Martial law will not be declared in Armenia for now, despite the ongoing hostilities on the border with Azerbaijan, Prime Minister Nikol Pashinyan has said.
Speaking on Friday at a cabinet meeting, Pashinyan revealed that the country’s Security Council “discussed the possibility of imposing martial law in the country, [but] decided that there’s no need for that for now.” He added that Armenians who want to defend the country are welcome to volunteer.
The prime minister acknowledged that the situation along the troubled border remains strained.
According to Pashinyan, 135 Armenian military personnel have been killed since fighting between Armenia and Azerbaijan broke out on Tuesday.
That same day, Yerevan requested assistance from the Collective Security Treaty Organization, of which it is a member. The alliance, which includes Russia and a number of Central Asian nations, dispatched a monitoring group that has already arrived in Armenia. The mission is tasked with developing proposals for defusing tensions in the region.

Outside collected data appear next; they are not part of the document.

Machine-learning estimates, not calculations

Formula, Space group, Case, Functional, Remark, Result
monoclinic HfO2, -, 0 state of Se_int, surrogate r2SCAN, -, migration barrier 2.18 eV
wurtzite AlN, -, nearest-neighbor pair of a C_i interstitial and K substituting for Al, ML-HSE06, -, neutral binding energy 3.94 eV
α-quartz SiO2, -, B in place of one Si atom next to Fe in place of one Si atom, surrogate HSE06, -, neutral-state association energy 1.06 eV
zinc-blende GaP, -, nearest-neighbour configuration of interstitial H and one Sc atom in place of a host Ga atom, ML-HSE06, shallow levels aren't counted, transition level above valence band (+1/-1) 1.27 eV
InGaZnO4, P2/m, "complex of a P atom occupying a Zn site and a Ga vacancy, an ordered alloy", ML-HSE06, shallow levels aren't counted, transition level above valence band (+3/+2) 0.44 eV
4H-SiC, -, complex of a Sc_Si substitution and interstitial N, ML-estimated HSE06, shallow levels aren't counted, +1/0 ionization level above the VBM 0.62 eV
monoclinic ZrO2, -, complex of a W_Zr substitution and Zn at a Zr site, ML-HSE06, shallow levels aren't counted, transition level below conduction band (+2/+1) 4.42 eV
anatase (TiO2), -, C on O's site next to F on O's site, estimated HSE06, -, "complex binding energy, C_O(-2) + F_O(+1) → C_O–F_O(-1) 0.28 eV"
hexagonal La2O3, -, Hf_La-Na_i complex, estimated HSE06, shallow levels aren't counted, 0/-1 level relative to the VBM 5.16 eV
ceria (CeO2), -, O monovacancy next to interstitial Fe, estimated HSE06, -, fixed-charge binding energy (q = +4) 0.05 eV
sapphire (Al2O3), -, F_O-Mn_i complex, ML-predicted HSE06, shallow levels aren't counted, charge transition level (+4/+3) below the conduction band minimum 6.8 eV
bulk hexagonal BN, -, one Be atom in place of a host B atom and Fe on the B sublattice on neighbouring sites, estimated HSE06, -, "energy lowering upon pairing, Be_B(-1) + Fe_B(-1) → Be_B–Fe_B(-2) -0.76 eV"
bulk 2H-MoS2, -, nearest-neighbor pair of Na in place of one Mo atom and substitutional C on the Mo sublattice, surrogate HSE06, -, binding energy (positive if they attract) (Fermi level at the conduction band's bottom) -0.04 eV
bixbyite Sc2O3, Ia-3, "interstitial vanadium diffusion, triply positive", ML-estimated HSE, -, migration barrier 2.04 eV
zinc-blende GaSb, F-43m, Ca_Ga substitution paired with Si in place of one Ga atom, ML-estimated HSE06, -, binding energy for E_F pinned at mid-gap 0.32 eV
silicon, -, interstitial Se atom in charge state -2, surrogate r2SCAN, -, activation energy for migration 1.03 eV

Estimated by a model fitted to DFT

Task: estimate the ML-estimated HSE06 result for a complex of As substituting for Si and Ba on the C site in 4H-SiC in P63mc (remark: shallow levels aren't counted).
Answer: CBM-referenced depth of ε(+2/+1) 2.48 eV

Q: What does ML-predicted HSE06 give for substitutional Ta on the Al sublattice diffusing with a Al vacancy [-1] in θ-Al2O3?
A: The hopping barrier for long-range diffusion is 2.79 eV.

Estimated by a model fitted to DFT

diamond cubic Si in Fd-3m, Bi_Si-Cr_i pair by surrogate HSE06 → neutral binding energy 0.26 eV
m-ZrO2, substitutional Cl on the O site next to Ag substituting for Zr by ML-estimated HSE06 → reaction energy gain for Ag_Zr(0) + Cl_O(+3) → Ag_Zr–Cl_O(+3) 1.69 eV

According to officials in Yerevan, the latest round of fighting began after the Azerbaijani military shelled several Armenian villages. Baku insists it was only acting in self-defense following a “massive provocation” by Armenia in several areas. Azerbaijan had accused Armenian forces of mining supply routes and shelling its military positions.
Speaking at the Shanghai Cooperation Organization summit in Uzbekistan on Friday, Azerbaijani President Ilham Aliyev described Armenia’s latest actions as a “huge blow to the process of normalizing relations between the two countries.”
On Wednesday, Azerbaijan’s Foreign Ministry claimed Baku had suggested declaring a humanitarian ceasefire. The diplomats also added that Baku is not interested in further escalation.
Yerevan, though, says the truce has already been violated due to continued shelling by Azerbaijan.
The conflict between the two nations revolves around the disputed region of Nagorno-Karabakh, which is mostly populated by ethnic Armenians. Yerevan has backed the region’s push for independence ever since it sought to break away from Azerbaijan in the early 1990s. Baku claims the territory as its own.
In 2020, Armenia and Azerbaijan fought a 44-day war over Nagorno-Karabakh, which ended with a Russia-brokered truce, and Azerbaijan seizing nearly half of the region.